RESCOMP Archives

March 2006

RESCOMP@LISTSERV.MIAMIOH.EDU

Options: Use Monospaced Font
Show Text Part by Default
Show All Mail Headers

Message: [<< First] [< Prev] [Next >] [Last >>]
Topic: [<< First] [< Prev] [Next >] [Last >>]
Author: [<< First] [< Prev] [Next >] [Last >>]

Print Reply
Subject:
From:
Reply To:
Research Computing Support <[log in to unmask]>, Robin <[log in to unmask]>
Date:
Sun, 5 Mar 2006 20:40:06 -0500
Content-Type:
text/plain
Parts/Attachments:
text/plain (186 lines)
Stephen E. Wright wrote:

> This time I linked with -limg and -lm in that order.  Also, given 
> Robin's comments on environment, I qsub'd the job with -V.  The error 
> is now:

Steve, the original error message went away as I made changes so that 
default modules (Intel 9's LD_LIBRARY_PATH) is loaded during a 
non-interactive
SSH session as well.
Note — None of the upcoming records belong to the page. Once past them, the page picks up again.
Computed values

Crystal & Symmetry & Case & Functional & Remark & ¹⁷O A$_{iso}$ [MHz] & Axial component of the ¹⁷O hyperfine tensor, (A∥ − A$_{iso}$)/2 [MHz] & C$_{Q}$(¹⁷O) [MHz] & Electric field gradient asymmetry parameter & Atomic spin population (Voronoi partitioning) [electrons] & Site-projected net spin of p character (PAW sphere) [electrons] \\
\hline
α-quartz silicon dioxide & P3$_{2}$21, No. 154 & interstitial hydrogen, charge 0, spin 1/2, about C2 symmetry, nucleus: O with 2 Si at 1.61 Å, 2.72 Å from the atom with the most spin, mean of 2 alike & DFT-HSE06 & this charge is never the stable one & -1.51 & -1.85 & -5.48 & 0.21 & 0.009 & 0.007 \\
Computed values

B1WC run on MgSiAs2 in Pna2_1 finished: theoretical band gap = 2.22 eV [experiment: MgSiAs2 (I-42d): optical gap = 1.83 eV (at an unstated temperature)]
HISS run on PtCoMoTa in P-1 finished: theoretical band gap = 0.00 eV
HSE06 run on PbTiZrN2 in Cmcm finished: theoretical band gap = 0.00 eV
DD-RSH-CAM run on Cd2BaC3N6 in C2/m finished: theoretical band gap = 4.61 eV
LDA run on SrCO3 in Imm2, on the lattice of BaCO3 finished: theoretical band gap = 3.88 eV
HSE06+D3(BJ) run on 2H-SnS2 in P-3m1, +1.5% shear strain between [1-100] and [0001] finished: theoretical band gap = 2.23 eV [experiment: SnS2 (P-3m1): band gap = 2.1 eV (n-type)]
HSE06 run on Al6OsFe2Ti2Hf in Cm finished: theoretical band gap = 0.80 eV
r²SCANh run on ordered Mg0.2Cd0.8Te in I-4m2, -2% biaxial strain in the (001) plane finished: theoretical band gap = 1.96 eV
HSE06 run on FeLiBr4 in Cmmm finished: theoretical band gap = 2.14 eV
PBEsol run on Na2KSb in Fm-3m, -1.6% biaxial strain in the (001) plane finished: theoretical band gap = 0.82 eV [experiment: unstrained Na2KSb (Fm-3m): band gap = 1.0 eV]
r2SCAN run on Sn2AgCu2 in P-3m1 finished: theoretical band gap = 0.00 eV
vdW-DF2 run on V2Ag in Fmmm finished: theoretical band gap = 0.00 eV
LDA run on Au5Er in F-43m finished: theoretical band gap = 0.00 eV
r²SCAN+D3(BJ) run on BiSbTe5 in Cm, -3% uniaxial strain along [010], other dimensions held finished: theoretical band gap = 0.49 eV
HSE12s+SOC run on Al2Pt2LuMg in P-3m1 finished: theoretical band gap = 0.00 eV
LDA+SOC run on ordered In0.5Al0.5P in P-4m2, -3% biaxial strain in the (100) plane finished: theoretical band gap = 0.86 eV [experiment: In0.5Al0.5P (alloy, F-43m): smallest direct gap = 2.61 eV (film, 6e+17 carriers per cm³, p-type cladding layer in laser structure, photoreflectance)]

Coincidentally, shortly after my change, you qsub 
it with a '-V'.

This is more of an issue of mpirun_ssh to pass on the env variable. It 
is circumvented by loading a default lib (per Modules)
while doing a mpirun_ssh. We were still in discussion on making 
mpirun_ssh to pass env variables in a way that is consistent w/ Module 
setup.
We have Modules and there's a need to give the flexibility of using a 
different lib (not the default) in general; not just Intel's. As such,
mpirun_ssh needs a wrapper to pass env variables as needed.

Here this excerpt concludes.